Would Godart have found out about it, before he decided to leave us, last September? Would he have found out that students of Ecole des Beaux-Arts from Marseille, during one of Didier Morin’s lectures on Le Mépris / Contempt, rushed to unplug the projector while the Brigitte Bardot scene where she rhetorically asks her partner ‘Do you think I have a cute ass? And my breasts. You like them?’ was rolling. The #metoo activists, dreaming of themselves in a ’68 they’ve never experienced, started “defragmenting”, following the hectic spirit of this age, the work of someone who, all his life, has done nothing but deconstruct, systematically, the very conventions of cinema, of reality, making this program one of the most powerful seismographs of contemporary world. He may have found out, he may have not. No wonder an exegete such as André S. Labarthe was writing, two decades ago ‘If filmmakers knew what’s coming, they’d be in tears all the time’. He said it himself, ever since late ‘90s, in his monumental work Histoire(s) du cinéma: “What died was the cinema we had known, the one going from Griffith to me, let’s say. There’s no art on the new cinema because there is still no other age”.

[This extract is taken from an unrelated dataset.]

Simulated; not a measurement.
{"property": "how strain changes a point defect's energies", "host": "orthorhombic Si2N2O", "formula": "Si2N2O", "defect": "Mn on a site of Si", "symbol": "Mn_Si", "method": "Plane-wave PAW DFT, in a supercell of 160 sites with one k-point away from Γ, Gaussian smearing of 0.01 eV and no symmetry, at 0 K and without vibrations, dispersion or spin–orbit coupling. Each charge starts from its own lowest site, structure and spin, which a search of many sites, rebonded shapes and random moves had found in r²SCAN and HSE06, without strain. HSE06 relaxed the atoms to 0.005 eV/Å without strain, and to 0.01 at each strain of the series. DD-r²SCAN and r²SCAN each moved the atoms again, without strain. Each method has its own lattice and elastic constants, and its cutoff's middle is 510 eV in HSE06, 570 eV in DD-r²SCAN and 570 eV in r²SCAN. DD-r²SCAN is a dielectric-dependent global hybrid on r²SCAN, whose 31.1% of exact exchange is the inverse of r²SCAN's optical permittivity. Each relaxed cell was searched for lower electronic states, with an open shell's net spin held. A strained one starts from the unstrained structure and magnetic order, so another form may come lower under strain. Dipoles come from the stress less the perfect supercell's, averaged over the defect's own symmetry. Charged formation energies have Kumagai and Oba's correction, with r²SCAN's static permittivity and its slope in the strain. Their dipoles take the band edge's own slope, in place of the program's estimated offset.", "known_error": "Against measurements, and as a share of their mean size, HSE06 missed the volumes of 12 dopants in Si, Ge, GaAs and diamond by 20% on average, the pressure shifts of 16 levels in Si, Ge, GaAs and InP by 19%, and the traceless dipoles of 6 defects in Si and diamond by 26%, with every clear sign right. Most of those levels' shifts are largely the band's own. No other host was checked, and so no oxide or nitride.", "definitions": "Strain and stress are positive in tension. The conventional cell's a lies along x and its b in the plane of x and y, and tensors are listed as xx, yy, zz, yz, xz and xy. The elastic dipole is minus the formation energy's slope in the strain, with the atoms' chemical potentials fixed. The relaxation volume is that energy's slope in the pressure, where 1 Å³ is 6.24 meV/GPa. It's the crystal's change of volume at a fixed number of sites. A charged defect's values depend on where its electrons go, and have the Fermi level tied to the valence band's top unless they name the conduction band. Where a strain splits either edge, dipoles and slopes take its mean, while the series takes the highest valence state and the lowest conduction one. Under biaxial strain the crystal is a film on the named plane with a free face, and under uniaxial stress a bar along the named direction with free sides, both by linear elasticity. The values hold only for the printed form and its copies under the host's symmetry. Any form on an unlike site or along an unlike bond wasn't strained, though it can lie close in energy and have slopes of the other sign.", "notes": ["By the search it can also take the charge +1, at which it wasn't strained.", "All the methods share a supercell and k-point that needn't have the host's symmetry. Where an unpaired electron has nearly equal orbitals to choose from, that can pick one or turn the dipole."], "host_crystal": {"space_group": "Cmc2_1", "a_b_c_Å": {"HSE06": [8.887, 5.506, 4.857], "DD-r²SCAN": [8.832, 5.474, 4.829], "r²SCAN": [8.885, 5.501, 4.856]}, "volume_per_atom_Å3": {"HSE06": 11.88, "DD-r²SCAN": 11.67, "r²SCAN": 11.87}, "bulk_modulus_GPa": {"HSE06": 143, "DD-r²SCAN": 147, "r²SCAN": 134}, "elastic_constants_in_HSE06_GPa": {"C11": 337, "C12": 91, "C13": 59, "C22": 260, "C23": 39, "C33": 337, "C44": 143, "C55": 64, "C66": 80}, "band_gap_eV": {"HSE06": 6.59, "DD-r²SCAN": 8.2, "r²SCAN": 5.63}, "gap_under_pressure_meV_per_GPa": {"HSE06": 57.8, "DD-r²SCAN": 63.2, "r²SCAN": 66.4}, "dipole_to_add_per_unit_charge_for_the_conduction_band_in_HSE06_eV": [11.1, 5.8, 9.1, 0.0, 0.0, 0.0]}, "states": [{"charge": 0, "net_spin_μB": 3, "structure_in_HSE06": {"point_group_within_0.04_Å": "1", "in_words": "One Mn has 1 O at 1.77 Å and 3 N at 1.81 to 1.84 Å, and lies on a site of Si, which in the perfect crystal has 4 neighbours at a mean 1.70 Å. The host's other largest moves are O by 0.35 Å. The largest moments, in μB, are 2.73 on Mn.", "nearest_atoms_Å": ["Mn 0.00 0.00 0.00", "O 1.64 0.41 -0.54", "N -0.47 -1.57 -0.76", "N -1.08 1.24 -0.79", "N -0.57 -0.22 1.73"]}, "Bader_charges_and_volumes_in_HSE06": "Mn +1.82 e and 8.6 Å³; the perfect host's N -2.39 e and 17.4 Å³; the perfect host's O -1.69 e and 17.7 Å³; the perfect host's Si +3.24 e and 3.0 Å³", "elastic_dipole_eV": {"HSE06": [6.8, 2.0, 3.0, -1.4, -2.8, 0.5], "DD-r²SCAN": [7.5, 1.7, 2.8, -1.3, -3.1, 0.4], "r²SCAN": [6.3, 1.7, 3.3, -1.3, -2.8, 0.4]}, "relaxation_volume_Å3": {"HSE06": 4.0, "DD-r²SCAN": 3.9, "r²SCAN": 4.1}, "slopes_of_the_formation_energy": {"meV_per_%_of_biaxial_strain": {"(0 0 1)": {"HSE06": -78, "DD-r²SCAN": -85, "r²SCAN": -72}}, "meV_per_%_of_strain_under_uniaxial_stress": {"[1 0 0]": {"HSE06": -57, "DD-r²SCAN": -66, "r²SCAN": -54}}}}, {"charge": -1, "net_spin_μB": 4, "structure_in_HSE06": {"point_group_within_0.04_Å": "1", "in_words": "One Mn has 1 O at 1.81 Å and 3 N at 1.87 to 1.97 Å, and lies 0.18 Å from a site of Si, which in the perfect crystal has 4 neighbours at a mean 1.70 Å. The host's other largest moves are O by 0.46 Å. The largest moments, in μB, are 3.56 on Mn.", "nearest_atoms_Å": ["Mn 0.00 0.00 0.00", "O 1.62 0.43 -0.67", "N -0.64 -0.23 1.74", "N -0.43 -1.70 -0.80", "N -1.21 1.30 -0.84"]}, "Bader_charges_and_volumes_in_HSE06": "Mn +1.71 e and 9.7 Å³", "elastic_dipole_eV": {"HSE06": [12.1, 8.6, 7.2, -1.5, -3.7, -0.7], "DD-r²SCAN": [13.0, 8.8, 7.4, -1.6, -4.0, -0.7], "r²SCAN": [11.5, 8.3, 7.5, -1.4, -3.7, -0.7]}, "relaxation_volume_Å3": {"HSE06": 10.1, "DD-r²SCAN": 10.3, "r²SCAN": 10.6}, "relaxation_volume_with_the_Fermi_level_at_the_conduction_band_Å3": {"HSE06": 0.8, "DD-r²SCAN": 0.2, "r²SCAN": 0.0}, "slopes_of_the_formation_energy": {"meV_per_%_of_biaxial_strain": {"(0 0 1)": {"HSE06": -185, "DD-r²SCAN": -198, "r²SCAN": -180}}, "meV_per_%_of_strain_under_uniaxial_stress": {"[1 0 0]": {"HSE06": -83, "DD-r²SCAN": -91, "r²SCAN": -81}}}}, {"charge": -2, "net_spin_μB": 5, "structure_in_HSE06": {"point_group_within_0.04_Å": "1", "in_words": "One Mn has 1 O at 1.92 Å and 3 N at 2.00 to 2.03 Å, and lies 0.19 Å from a site of Si, which in the perfect crystal has 4 neighbours at a mean 1.70 Å. The host's other largest moves are O by 0.56 Å, N by 0.35 Å and N by 0.32 Å. The largest moments, in μB, are 4.41 on Mn and 0.10 on O.", "nearest_atoms_Å": ["Mn 0.00 0.00 0.00", "O 1.76 0.56 -0.53", "N -0.48 -0.25 1.92", "N -1.36 1.25 -0.83", "N -0.47 -1.80 -0.81", "N 4.27 1.10 -0.74"]}, "Bader_charges_and_volumes_in_HSE06": "Mn +1.42 e and 11.2 Å³", "elastic_dipole_eV": {"HSE06": [20.3, 10.4, 15.4, -1.6, -1.7, 0.2], "DD-r²SCAN": [21.6, 10.6, 15.8, -1.7, -1.9, 0.2], "r²SCAN": [19.6, 10.3, 15.4, -1.5, -1.7, 0.3]}, "relaxation_volume_Å3": {"HSE06": 16.3, "DD-r²SCAN": 16.5, "r²SCAN": 17.2}, "relaxation_volume_with_the_Fermi_level_at_the_conduction_band_Å3": {"HSE06": -2.2, "DD-r²SCAN": -3.8, "r²SCAN": -4.1}, "slopes_of_the_formation_energy": {"meV_per_%_of_biaxial_strain": {"(0 0 1)": {"HSE06": -262, "DD-r²SCAN": -280, "r²SCAN": -261}}, "meV_per_%_of_strain_under_uniaxial_stress": {"[1 0 0]": {"HSE06": -147, "DD-r²SCAN": -161, "r²SCAN": -145}}}}], "levels": [{"transition": "(0/-1)", "above_the_valence_band_eV": {"HSE06": 2.11, "DD-r²SCAN": 2.66, "r²SCAN": 1.97}, "growth_of_its_distance_from_the_valence_band_meV_per_GPa": {"HSE06": 38, "DD-r²SCAN": 40, "r²SCAN": 41}, "growth_of_its_distance_from_the_conduction_band_meV_per_GPa": {"HSE06": 20, "DD-r²SCAN": 23, "r²SCAN": 25}}, {"transition": "(-1/-2)", "above_the_valence_band_eV": {"HSE06": 3.78, "DD-r²SCAN": 4.47, "r²SCAN": 3.45}, "growth_of_its_distance_from_the_valence_band_meV_per_GPa": {"HSE06": 39, "DD-r²SCAN": 39, "r²SCAN": 41}, "growth_of_its_distance_from_the_conduction_band_meV_per_GPa": {"HSE06": 19, "DD-r²SCAN": 25, "r²SCAN": 26}}], "agreement_of_the_methods": "Each of the defect's volumes and slopes has 3 methods. Of the 15 that aren't close to zero, they agree on every sign, and their range is a median 10% of the largest size. They agree on the order of the charges' volumes.", "series_in_HSE06": {"hydrostatic_pressure": {"volume_change_%": [-1.5, 0.0, 1.5], "pressure_GPa": [2.08, 0.0, -2.21], "band_gap_eV": [6.716, 6.587, 6.467], "charge_0": {"change_in_formation_energy_meV": [49, 0, -58], "mean_distance_from_Mn_to_its_1_nearest_O_Å": [1.769, 1.77, 1.772]}, "charge_-1": {"change_in_formation_energy_meV": [133, 0, -138], "mean_distance_from_Mn_to_its_1_nearest_O_Å": [1.809, 1.81, 1.812]}, "charge_-2": {"change_in_formation_energy_meV": [214, 0, -222], "mean_distance_from_Mn_to_its_1_nearest_O_Å": [1.919, 1.92, 1.921]}, "(0/-1)_above_the_valence_band_eV": [2.191, 2.107, 2.027], "(-1/-2)_above_the_valence_band_eV": [3.864, 3.783, 3.699]}, "biaxial_strain_on_(0 0 1)": {"strain_%": [-2.0, -1.0, 0.0, 1.0, 2.0], "stress_GPa": [-6.86, -3.59, 0.0, 3.87, 7.85], "volume_change_per_unit_strain": 1.71, "band_gap_eV": [6.892, 6.735, 6.587, 6.447, 6.306], "rise_of_the_valence_top_beyond_its_mean_slope_meV": [-27, -7, 0, -6, -22], "charge_0": {"change_in_formation_energy_meV": [94, 61, 0, -100, -270], "mean_distance_from_Mn_to_its_1_nearest_O_Å": [1.752, 1.76, 1.77, 1.776, 1.766]}, "charge_-1": {"change_in_formation_energy_meV": [344, 178, 0, -195, -410], "mean_distance_from_Mn_to_its_1_nearest_O_Å": [1.796, 1.803, 1.81, 1.819, 1.83]}, "charge_-2": {"change_in_formation_energy_meV": [498, 254, 0, -273, -574], "mean_distance_from_Mn_to_its_1_nearest_O_Å": [1.919, 1.919, 1.92, 1.921, 1.924]}, "(0/-1)_above_the_valence_band_eV": [2.357, 2.224, 2.107, 2.012, 1.966], "(-1/-2)_above_the_valence_band_eV": [3.937, 3.859, 3.783, 3.705, 3.619]}, "uniaxial_stress_along_[1 0 0]": {"strain_%": [-1.0, 0.0, 1.0], "stress_GPa": [-2.97, 0.0, 3.0], "volume_change_per_unit_strain": 0.53, "band_gap_eV": [6.659, 6.587, 6.501], "charge_0": {"change_in_formation_energy_meV": [49, 0, -66], "mean_distance_from_Mn_to_its_1_nearest_O_Å": [1.76, 1.77, 1.779]}, "charge_-1": {"change_in_formation_energy_meV": [75, 0, -90], "mean_distance_from_Mn_to_its_1_nearest_O_Å": [1.804, 1.81, 1.818]}, "charge_-2": {"change_in_formation_energy_meV": [138, 0, -156], "mean_distance_from_Mn_to_its_1_nearest_O_Å": [1.919, 1.92, 1.921]}, "(0/-1)_above_the_valence_band_eV": [2.133, 2.107, 2.083], "(-1/-2)_above_the_valence_band_eV": [3.845, 3.783, 3.717]}}, "run_times": ["HSE06 relaxation and search for lower states of the perfect supercell, in the DFT code (160 atoms): 24 s on one H200.", "HSE06 relaxation and search for lower states, in the DFT code, 4 runs (160 atoms): 33 to 43 s each on one H100.", "HSE06 relaxations and searches for lower states under strain of the perfect supercell, in the DFT code, 3 runs (160 atoms): 44 to 80 s each on one H200.", "HSE06 relaxations and searches for lower states under strain, in the DFT code, 3 runs (160 atoms): 148 to 244 s each on one H100.", "DD-r²SCAN relaxation and search for lower states of the perfect supercell, in the DFT code (160 atoms): 47 s on one H200.", "DD-r²SCAN relaxation and search for lower states, in the DFT code, 3 runs (160 atoms): 43 to 55 s each on one H100.", "r²SCAN relaxation and search for lower states of the perfect supercell, in the DFT code (160 atoms): 101 s on 8 vCPUs (AMD EPYC).", "r²SCAN relaxation and search for lower states, in the DFT code, 3 runs (160 atoms): 234 to 864 s each on 8 vCPUs (Intel Xeon)."]}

Is that “still” a sign of hope? I’m shrugging my shoulders on this one. What I do know is that, while all major festivals pay tribute to the one who earned his right to be remembered as JLG, and as AperiTIFF asked me to write a few words about it, my first thoughts on Godard’s heritage, the great shape creator who continues to feed generations, were overcome by memories of emotions triggered while watching and then rewatching the above mentioned Histoire(s), a true cinema ceremony. Here, the man of ruthless intellectual emotions, of literary ecstasy, a cynic in showing off, in plain sight, the entrails of an art that was barely taking shape in last hundred years or so, made me take out my handkerchief as if I was an airhead in the middle of a soap opera. The meaning of a history of cinema is – that’s what I learned – to put you on the right path, to help you manage, to get an idea. The path, in such cases, is on the surface, using points of reference.

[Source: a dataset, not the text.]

"motion": "stretches C–H symmetrically"}, {"frequency_cm-1": 3031, "symmetry": "B3 (∥ a)", "relative_intensity": 0, "raman_active": true, "kinetic_energy": "H 97%", "motion": "stretches C–H symmetrically"}, {"frequency_cm-1": 3031, "symmetry": "B1 (∥ c)", "relative_intensity": 0, "raman_active": true, "kinetic_energy": "H 97%", "motion": "stretches C–H symmetrically"}, {"frequency_cm-1": 3032, "symmetry": "B2 (∥ b)", "relative_intensity": 0, "raman_active": true, "kinetic_energy": "H 97%", "motion": "stretches C–H symmetrically"}, {"frequency_cm-1": 3122, "symmetry": "B1 (∥ c)", "relative_intensity": 0, "raman_active": true, "kinetic_energy": "H 91%", "motion": "stretches C–H antisymmetrically"}, {"frequency_cm-1": 3122, "symmetry": "A", "relative_intensity": null, "raman_active": true, "kinetic_energy": "H 91%", "motion": "stretches C–H antisymmetrically"}, {"frequency_cm-1": 3122, "symmetry": "B2 (∥ b)", "relative_intensity": 0, "raman_active": true, "kinetic_energy": "H 91%", "motion": "stretches C–H antisymmetrically"}, {"frequency_cm-1": 3122, "symmetry": "B3 (∥ a)", "relative_intensity": 0, "raman_active": true, "kinetic_energy": "H 91%", "motion": "stretches C–H antisymmetrically"}, {"frequency_cm-1": 3128, "symmetry": "B3 (∥ a)", "relative_intensity": 0, "raman_active": true, "kinetic_energy": "H 91%", "motion": "stretches C–H antisymmetrically"}, {"frequency_cm-1": 3128, "symmetry": "A", "relative_intensity": null, "raman_active": true, "kinetic_energy": "H 91%", "motion": "stretches C–H antisymmetrically"}, {"frequency_cm-1": 3129, "symmetry": "B2 (∥ b)", "relative_intensity": 0, "raman_active": true, "kinetic_energy": "H 91%", "motion": "stretches C–H antisymmetrically"}, {"frequency_cm-1": 3129, "symmetry": "B1 (∥ c)", "relative_intensity": 0, "raman_active": true, "kinetic_energy": "H 91%", "motion": "stretches C–H antisymmetrically"}, {"frequency_cm-1": 3361, "symmetry": "A", "relative_intensity": null, "raman_active": true, "kinetic_energy": "H 94%", "motion": "stretches O–H"}, {"frequency_cm-1": 3362, "symmetry": "B1 (∥ c)", "relative_intensity": 44, "raman_active": true, "kinetic_energy": "H 94%", "motion": "stretches O–H"}, {"frequency_cm-1":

Godard, however, throws us into the depth, the night of history, where the roots of cinema intertwine and disappear in the fabulous protuberances of painting, where sounds of the great music hide the minute we hear them and where they come out again from when they want to challenge words. We can continue Histoire(s) ourselves with Nana’s face from Vivre sa vie / My Life to Live and her tears borrowed from Renée Falconetti’s image in The Passion of Joan of Arc by Dreyer, with Belmondo imitating Humphrey Bogart – “Great, old Boogie” (A bout de soufle / Breathless. To which we could add the haunting opening assertion of Le Mépris/Contempt, the pious reverence of a painfully lucid creator who often covered his anxiety with histrionism: “The cinema substitutes for our gaze a world more in harmony with our desires”.